By Paul Lienert and Joseph White

(Reuters) -General Motors Co’s first-quarter profit beat analyst estimates on Tuesday, as the automaker focused on sales of more expensive models with higher margins, even with production still limited by chip shortages and supply chain disruptions.

GM earned $2.9 billion in the quarter, compared with analysts’ estimates of $2.45 billion, and expects full-year net income of $9.6 billion to $11.2 billion.

GM reaffirmed full-year outlook for adjusted EBIT of $13.0 billion to $15.0 billion.

Chief Executive Officer Mary Barra, in a letter to shareholders, said: “Our confidence is strong as we accelerate our transformation, even in the face of a challenging macro environment.”

GM said its first-quarter results were driven by “improved production and robust customer demand in North America.”

The automaker said higher prices increased North American pre-tax profit by $2.1 billion, but that was not enough to fully offset the impact of $2.5 billion in higher costs.

“We continue to see a strong pricing opportunity because there is demand for our product,” Barra said during a conference call.

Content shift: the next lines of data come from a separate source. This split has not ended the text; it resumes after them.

Calculated properties

yttrium gallium nitride YGaN₂ (space group P3m1), -1.5% biaxial strain in the (11-20) plane | GGA-PBEsol | modulus of rigidity (Hill average) 36.46 GPa | E_Hill 100.4 GPa | energy difference ΔE with respect to the unstrained lattice 3.893 meV per atom | average in-plane stress (tensile positive) -2.579 GPa | Poisson's ratio νH in the Hill approximation 0.377
ordered Rb₀.₅K₀.₅MgF₃ (space group Fm-3m) | GGA-PBE | modulus of rigidity (Hill average) 42.06 GPa | E_Hill 103.9 GPa | largest normal-mode wavenumber at the simulation cell's Brillouin-zone center 453.2 cm^-1 | Poisson's ratio νH in the Hill approximation 0.236 | polycrystalline longitudinal sound velocity 5.912 km s⁻¹ | isotropic aggregate VS 3.477 km s⁻¹
Li₂AuSn intermetallic (space group F-43m), at 16 GPa | PET-OMAD-S (machine-learned potential) | modulus of rigidity (Hill average) 31.68 GPa | E_Hill 88.25 GPa | elastic stiffness constant C11 148.4 GPa | elastic stiffness constant C12 131.3 GPa | elastic stiffness constant C44 69.70 GPa | Poisson's ratio νH in the Hill approximation 0.393
ordered Ga₀.₅Al₀.₅N (space group R3m), -0.5% uniaxial strain along [1-100] | GGA-PBEsol | modulus of rigidity (Hill average) 111.2 GPa | E_Hill 280.9 GPa | energy difference ΔE with respect to the unstrained lattice 0.283 meV per atom | longitudinal stress in uniaxial tension (+) or compression (−) -1.448 GPa | Poisson's ratio νH in the Hill approximation 0.263
MgZnTe2 (space group P-4m2), -4.5% biaxial strain in the (001) plane | GGA-PBEsol | modulus of rigidity (Hill average) 13.84 GPa | E_Hill 38.07 GPa | elastic stiffness constant C11 81.45 GPa | elastic stiffness constant C12 26.29 GPa | elastic stiffness constant C13 41.42 GPa
Ba2TeSe (space group P4/mmm) | LDA | modulus of rigidity (Hill average) 21.35 GPa | E_Hill 54.20 GPa | largest normal-mode wavenumber at the simulation cell's Brillouin-zone center 129.5 cm^-1 | formation energy referenced to the Fm-3m phases of BaSe and BaTe 36.58 meV per atom | Poisson's ratio νH in the Hill approximation 0.269 | polycrystalline longitudinal sound velocity 3.565 km s⁻¹
Mg3Cd (space group P63/mmc) | GGA-PBEsol | modulus of rigidity (Hill average) 25.24 GPa | E_Hill 63.64 GPa | elastic stiffness constant C11 79.61 GPa | elastic stiffness constant C12 26.82 GPa | elastic stiffness constant C13 27.94 GPa | elastic stiffness constant C33 74.66 GPa
ordered CdTe₀.₂₅Se₀.₇₅ (space group Cm) | GGA-PBEsol | modulus of rigidity (Hill average) 14.21 GPa | E_Hill 38.84 GPa | largest normal-mode wavenumber at the simulation cell's Brillouin-zone center 180.2 cm^-1 | formation energy referenced to the P63mc phases of CdSe and CdTe 11.79 meV per atom | Poisson's ratio νH in the Hill approximation 0.367 | polycrystalline longitudinal sound velocity 3.445 km s⁻¹
beryllium zinc sulfide BeZnS₂ (space group P6₃mc) | PET-OMat-S (machine-learned potential) | modulus of rigidity (Hill average) 44.68 GPa | E_Hill 112.5 GPa | elastic stiffness constant C11 134.8 GPa | elastic stiffness constant C12 50.15 GPa | elastic stiffness constant C13 38.71 GPa | elastic stiffness constant C33 178.8 GPa
NiAs-type rhodium monotelluride | PET-OMAD-S (machine-learned potential) | modulus of rigidity (Hill average) 36.73 GPa | E_Hill 101.0 GPa | elastic stiffness constant C11 179.6 GPa | elastic stiffness constant C12 115.4 GPa | elastic stiffness constant C13 103.0 GPa | elastic stiffness constant C33 210.5 GPa
graphite (carbon) (space group P6₃/mmc), +2.4% biaxial strain in the (0001) plane | rev-vdW-DF2 | modulus of rigidity (Hill average) 118.4 GPa | E_Hill 271.1 GPa | elastic stiffness constant C11 895.0 GPa | elastic stiffness constant C12 108.3 GPa | elastic stiffness constant C13 -16.84 GPa | elastic stiffness constant C33 39.85 GPa; vs expt.: unstrained C (P63/mmc): C12 139 GPa (single crystal, 300 K); unstrained C (graphite, P63/mmc): shear modulus 9.7 GPa (polycrystal, 298 K, isotropic graphite, extrapolated to zero porosity), Young's modulus 1000 GPa (single crystal, whisker, tensile along whisker axis), C11 1060 GPa (single crystal, 293 K), C13 15 GPa (velocity of sound), C33 36.5 GPa (velocity of sound)
rock-salt RbH (space group Fm-3m) | GGA-PBEsol | modulus of rigidity (Hill average) 9.11 GPa | E_Hill 21.96 GPa | elastic stiffness constant C11 28.12 GPa | elastic stiffness constant C12 4.55 GPa | elastic stiffness constant C44 7.67 GPa
BaCd intermetallic (space group R-3m) | PET-OMAD-S (machine-learned potential) | modulus of rigidity (Hill average) 13.04 GPa | E_Hill 32.96 GPa | elastic stiffness constant C11 43.27 GPa | elastic stiffness constant C12 14.65 GPa | elastic stiffness constant C13 11.81 GPa | elastic stiffness constant C33 46.22 GPa
HfZrC (space group R3m) | PET-OMAD-S (machine-learned potential) | modulus of rigidity (Hill average) 39.16 GPa | E_Hill 106.2 GPa | elastic stiffness constant C11 250.0 GPa | elastic stiffness constant C12 67.71 GPa | elastic stiffness constant C13 63.43 GPa | elastic stiffness constant C33 219.1 GPa
HfSiC₂ (space group P-4m2) | GGA-PBEsol | modulus of rigidity (Hill average) 37.80 GPa | E_Hill 105.8 GPa | elastic stiffness constant C11 324.0 GPa | elastic stiffness constant C12 63.96 GPa | elastic stiffness constant C13 133.2 GPa | elastic stiffness constant C33 280.3 GPa
B20 PtAl (space group P213), at 5 GPa | PET-OMAD-S (machine-learned potential) | modulus of rigidity (Hill average) 78.78 GPa | E_Hill 209.9 GPa | elastic stiffness constant C11 323.5 GPa | elastic stiffness constant C12 150.7 GPa | elastic stiffness constant C44 74.07 GPa | Poisson's ratio νH in the Hill approximation 0.332
platinum diarsenide (space group Pa-3) | PET-OMAD-S (machine-learned potential) | modulus of rigidity (Hill average) 76.95 GPa | E_Hill 195.7 GPa | elastic stiffness constant C11 274.5 GPa | elastic stiffness constant C12 76.67 GPa | elastic stiffness constant C44 65.00 GPa | Poisson's ratio νH in the Hill approximation 0.271
tantalum diarsenide (space group C2/m) | PET-OMAD-S (machine-learned potential) | modulus of rigidity (Hill average) 84.31 GPa | E_Hill 209.2 GPa | Poisson's ratio νH in the Hill approximation 0.241 | polycrystalline longitudinal sound velocity 4.888 km s⁻¹ | isotropic aggregate VS 2.856 km s⁻¹ | Debye temperature derived from elastic moduli 361.7 K
Ba₂PI (space group R-3m) | PET-OMat-S+D3(BJ) (machine-learned potential) | modulus of rigidity (Hill average) 14.54 GPa | E_Hill 36.98 GPa | elastic stiffness constant C11 49.36 GPa | elastic stiffness constant C12 14.44 GPa | elastic stiffness constant C13 19.56 GPa | elastic stiffness constant C33 37.64 GPa
rhombohedral gallium(III) fluoride | PET-OMAD-S (machine-learned potential) | modulus of rigidity (Hill average) 44.21 GPa | E_Hill 94.69 GPa | elastic stiffness constant C11 83.01 GPa | elastic stiffness constant C12 -19.95 GPa | elastic stiffness constant C13 31.72 GPa | elastic stiffness constant C33 125.0 GPa
B4 magnesium monosulfide | WC | modulus of rigidity (Hill average) 16.33 GPa | E_Hill 44.60 GPa | elastic stiffness constant C11 80.55 GPa | elastic stiffness constant C12 48.81 GPa | elastic stiffness constant C13 44.04 GPa
rock-salt YSe (space group Fm-3m) | PET-OMAD-S (machine-learned potential) | modulus of rigidity (Hill average) 24.12 GPa | E_Hill 65.51 GPa | elastic stiffness constant C11 201.4 GPa | elastic stiffness constant C12 14.75 GPa | elastic stiffness constant C44 4.93 GPa | Poisson's ratio νH in the Hill approximation 0.358
ordered Na₀.₂₅Li₁.₇₅Se (space group P-43m) | PET-OMAD-S (machine-learned potential) | modulus of rigidity (Hill average) 21.25 GPa | E_Hill 52.29 GPa | largest normal-mode wavenumber at the simulation cell's Brillouin-zone center 421.4 cm^-1 | formation energy referenced to the Fm-3m phases of Li₂Se and Na₂Se 24.59 meV per atom | Poisson's ratio νH in the Hill approximation 0.230 | polycrystalline longitudinal sound velocity 4.599 km s⁻¹
rubidium yttrium sulfide RbYS₂ (space group R-3m) | WC | modulus of rigidity (Hill average) 29.17 GPa | E_Hill 72.33 GPa | elastic stiffness constant C11 91.67 GPa | elastic stiffness constant C12 24.87 GPa | elastic stiffness constant C13 25.32 GPa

Barra said she expects that despite supply chain problems, GM still will be able to make 25%-30% more vehicles this year than last year.

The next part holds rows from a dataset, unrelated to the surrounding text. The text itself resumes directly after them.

Simulation summary

When the (110) surface of Hf4MnRh3 [P4/mmm] (6.8 Å film) is calculated with MACE-MPA-0 (machine-learned potential), the specific surface energy is 1.62 J m⁻².

When the (100) Pb$_4$CdS$_5$ surface [Immm] (8.2 Å thin film) is calculated with r2SCAN+SOC (remark: doubtful: it includes the strain energy of another functional's geometry), the specific surface energy is 0.31 J m⁻².

We ran PET-OMat-S (machine-learned potential) on the (010) ordered CdS$_{0.2}$Se$_{0.2}$Te$_{0.6}$ surface [Cm] (4.4 Å thin film) and found that its specific surface energy is 0.17 J m⁻².

When the (010) Sc$_4$N$_2$Se$_3$ surface [C2/m] (3.7 Å thin film) is calculated with HSE06, the specific surface energy is 0.72 J m⁻².

We ran rMS-RPBEl on the (110) Rh$_2$CoAl surface [Fm$\bar{3}$m] (4.2 Å thin film) (remark: doubtful: it includes the strain energy of another functional's geometry) and found that its specific surface energy is 2.06 J m⁻².

We ran HSE06 on the (010) surface of Mg2Zn2S3Te [Cm] (10.0 Å film) and found that its specific surface energy is 0.36 J m⁻².

When the (010) RbVCl$_6$ surface [C2/m] (6.9 Å thin film) is calculated with PBEsol, the specific surface energy is 0.04 J m⁻².

We ran r²SCAN on the (001) surface plane of potassium gold chloride (KAuCl4) [P21/c] (12.0-Å-thick slab) and found that its specific surface energy is 0.13 J m⁻².

We ran HSE12s on the (11$\bar{2}$0) Mg$_6$Pd$_2$Cu surface [P$\bar{3}$m1] (4.6 Å thin film) (remark: doubtful: it includes the strain energy of another functional's geometry) and found that its specific surface energy is 0.79 J m⁻².

When the (100) AuAg$_2$In surface [I$\bar{4}$m2] (8.3 Å thin film) is calculated with WC (remark: doubtful: it includes the strain energy of another functional's geometry), the specific surface energy is 1.12 J m⁻².

We ran MACE-MPA-0 (machine-learned potential) on the (11$\bar{2}$0) PtCuAl surface [P$\bar{3}$m1] (6.4 Å thin film) and found that its specific surface energy is 1.17 J m⁻².

When the (100) Mg$_2$InBi surface [Pmmn] (10.5 Å thin film) is calculated with LDA (remark: doubtful: it includes the strain energy of another functional's geometry), the specific surface energy is 0.48 J m⁻².

We ran HSE06 on the (0001) surface of Co [P6/mmm] (4.0 Å film) (remark: doubtful: it includes the strain energy of another functional's geometry) and found that its specific surface energy is 1.72 J m⁻². Experiment gives Co (Fm-3m) a mean surface energy of 1.95 J/m² (solid-vapour, near melting point).

We ran r2SCAN+SOC on the (110) Mg$_4$AgIn$_5$ surface [P4/mmm] (4.5 Å thin film) (remark: doubtful: it includes the strain energy of another functional's geometry) and found that its specific surface energy is 0.65 J m⁻².

When the (11$\bar{2}$0) KPtO$_6$I surface [P312] (5.2 Å thin film) is calculated with r2SCAN+D3(BJ)-ATM, the specific surface energy is 1.00 J m⁻².

We ran MACE-MPA-0 (machine-learned potential) on the (100) surface of AgSbS2 [P4mm] (8.2 Å film) and found that its specific surface energy is 0.16 J m⁻².

We ran r²SCAN on the (110) NbPt$_4$Pd$_2$ surface [C2/m] (10.7 Å thin film) and found that its specific surface energy is 2.04 J m⁻².

We ran PBEsol on the (0001) Ru$_3$Co$_2$Ni$_2$ surface [R$\bar{3}$m] (14.3 Å thin film) and found that its specific surface energy is 2.37 J m⁻².

We ran r2SCAN+SOC on the (100) Sc$_2$Pd$_2$Sn surface [P4/mbm] (7.5 Å thin film) (remark: doubtful: it includes the strain energy of another functional's geometry) and found that its specific surface energy is 1.44 J m⁻².

When the (100) CoPSe surface [P2$_1$/c] (11.1 Å thin film) is calculated with PBEsol, the specific surface energy is 0.71 J m⁻².

When the (110) surface of Nb3V [Fm-3m] (9.1 Å film) is calculated with PBEsol, the specific surface energy is 2.35 J m⁻².

We ran r²SCAN on the (11$\bar{2}$0) LaNiSi$_2$ surface [R$\bar{3}$m] (3.9 Å thin film) and found that its specific surface energy is 1.38 J m⁻².

When the (11-20) surface of BaRhPd2Ga4 [R-3m] (6.4 Å film) is calculated with HSE06 (remark: doubtful: it includes the strain energy of another functional's geometry), the specific surface energy is 0.91 J m⁻².

We ran HSEsol on the (001) La$_2$Pd$_2$Au$_3$ surface [C2/m] (6.7 Å thin film) (remark: doubtful: it includes the strain energy of another functional's geometry) and found that its specific surface energy is 1.34 J m⁻².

“There still is volatility in chips,” Barra said on a call with media. “We’ve seen an improvement in Q1 over Q4. We think we’ll continue to see a stronger chip supply in the second half of the year.”

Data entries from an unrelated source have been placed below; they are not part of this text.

Within vdW-DF2, tBuNH2 adsorbed on bare NiSi(010), in the setting Pnma, whose b is the shortest axis (not dissociated, surface concentration 0.89E14 cm-2) (remark: the thin slab distorts; the surface is metastable, as it has a lower form) is found to have a shortest bond from adsorbate N to surface Si of 2.03 Å.

oxygen interstitial defect in a-In-Ga-O, In/Ga = 3/1 (at a site where it rests at charge 0 as a peroxide ion, with O bonded to In at 2.11 Å, In at 2.13 Å, and O bonded to In at 2.12 Å, Ga at 2.14 Å, Fermi level at the conduction band minimum, against ½O2) was studied in DD-PBE0 (remark: a learned potential made the glass; not checked against measurements, and a related check on crystals missed; one site in one model), where its formation energy (charge -2) equals -0.82 eV.

rocksalt MgO ((111) epitaxial film at a biaxial misfit strain of -1%, R3̄m phase) was studied in HSE06 on r2SCAN+rVV10 geometries (remark: not checked against measurements), where its theoretical band gap equals 6.81 eV.

the MoOCl₄* + H* -> MoOCl₃* + HCl* step on the Si-terminated Mo₃Si(110) slab was studied in RPBE//rev-vdW-DF2 (remark: the saddle is only one stage's, and another may be higher; DFT didn't follow the whole path), where its activation barrier from the separately adsorbed reactants equals 0.85 eV.

Within harmonic transition-state theory on rev-vdW-DF2, CH(ad) + O(ad) → C(ad) + OH(ad) on (111)-oriented Rh (remark: this method missed its lab check on barriers) is found to have a log10 of the forward rate constant in s⁻¹ (200 °C, per site at unit coverages) of -5.3, a log10 of the forward rate constant in s⁻¹ (300 °C, per site at unit coverages) of -2.0, a log10 of the forward rate constant in s⁻¹ (400 °C, per site at unit coverages) of 0.3 and a log10 of the backward rate constant in s⁻¹ (300 °C, per site at unit coverages) of 2.6.

Within r2SCAN+rVV10, Al₀.₇₅Sc₀.₂₅N (wurtzite), Lu content 12.5% of cation sites (cell and ions relaxed to zero stress, single Al₃₀Sc₁₂Lu₆N₄₈ SQS cell) is found to have a density of 4.479 g/cm³, an effective polar phonon frequency (perpendicular to c) of 594 cm-1 and an effective polar phonon frequency (along c) of 463 cm-1.

Within DFT-LDA, zincblende Ga₀.₇₅Sc₀.₂₅N with 16.7% In cation substitution (cell and ions relaxed to zero stress, single Ga₂₈Sc₁₂In₈N₄₈ SQS cell) (remark: not checked against measurements) is found to have an energy relative to the wurtzite phase of 41.2 meV per formula unit.

Within HSE06 hybrid DFT, an interstitial sodium atom (Naᵢ) in zinc-blende BP (charge state +1) is found to have a distance from Na to B (the 4 nearest B) of 2.08 Å, a stretching force constant between Na and B (the 4 nearest B) of 8.2 eV/Å², a distance from Na to P (the 6 nearest P) of 2.37 Å and a stretching force constant between Na and P (the 6 nearest P) of 7.0 eV/Å².

Titanium on a lattice site (TiSi) in diamond cubic Si (Fd3̄m) (lowest-energy configuration for each charge state) was studied in DD-r2SCAN, where its transition level above valence band (0/-1) equals 0.97 eV, its pressure coefficient of the transition level's height above the valence band (0/-1) equals 2 meV/GPa and its pressure coefficient of the transition level's depth below the conduction band (0/-1) equals -19 meV/GPa. When Si (Fd-3m) is measured, the defect level above the valence band is 0.26 eV (for Ti, acceptor).

Within DD-PBE0 on HSE06 geometries, Al on Hf's site in HfZrO4 (Pc) (polar orthorhombic phase, Hf and Zr in alternate (001) planes, charge +1, spin 1, about C1 symmetry, nucleus: O with 1 Al at 1.88 Å and 2 Zr at 2.06 to 2.22 Å, 2.61 Å from the atom with the most spin) (remark: a lower, rearranged state exists) is found to have an isotropic ¹⁷O hyperfine coupling a of -5.35 MHz, an axial ¹⁷O hyperfine coupling b (A∥ = a + 2b) of -5.09 MHz and a net spin on the atom (in its Voronoi cell) of 0.064 electrons.

Within HSE06 hybrid DFT, an interstitial chromium atom (Crᵢ) in orthorhombic GeSe (remark: a lower state may be missing; a further charge may be stable; this method missed its lab check) is found to have a highest stable charge of 2 e and a lowest stable charge of 0.00 e.

Tricarbonyl(trimethylenemethane)ruthenium adsorbed on a full inhibitor layer of hexanethiol (bound by HexSH → C6H13S* + ½ H2; 6.1 per nm²) on clean (111) surface of copper (simulation cell cross-section 1.48 nm²) was studied in r2SCAN+rVV10 (remark: not checked against measurements), where its molecular adsorption energy (negative if bound) equals -0.32 eV.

On the same day that rival Ford Motor Co launched regular production of its new F-150 Lightning electric pickup, Barra said GM has received 140,000 reservations for the new Chevrolet Silverado EV truck that is still nearly a year away from production.

GM’s first-quarter revenue of $36 billion was up 11% from $32.5 billion a year ago. Diluted earnings per share were $1.35, compared with $2.03 a year earlier, while EPS-diluted-adjusted was $2.09 compared with $2.25 a year ago.

GM said it expects full-year EPS-diluted of $5.76 to $6.76, and EPS-diluted-adjusted of $6.50 to $7.50.

GM shares were down 0.1% in after-hours trade at $38.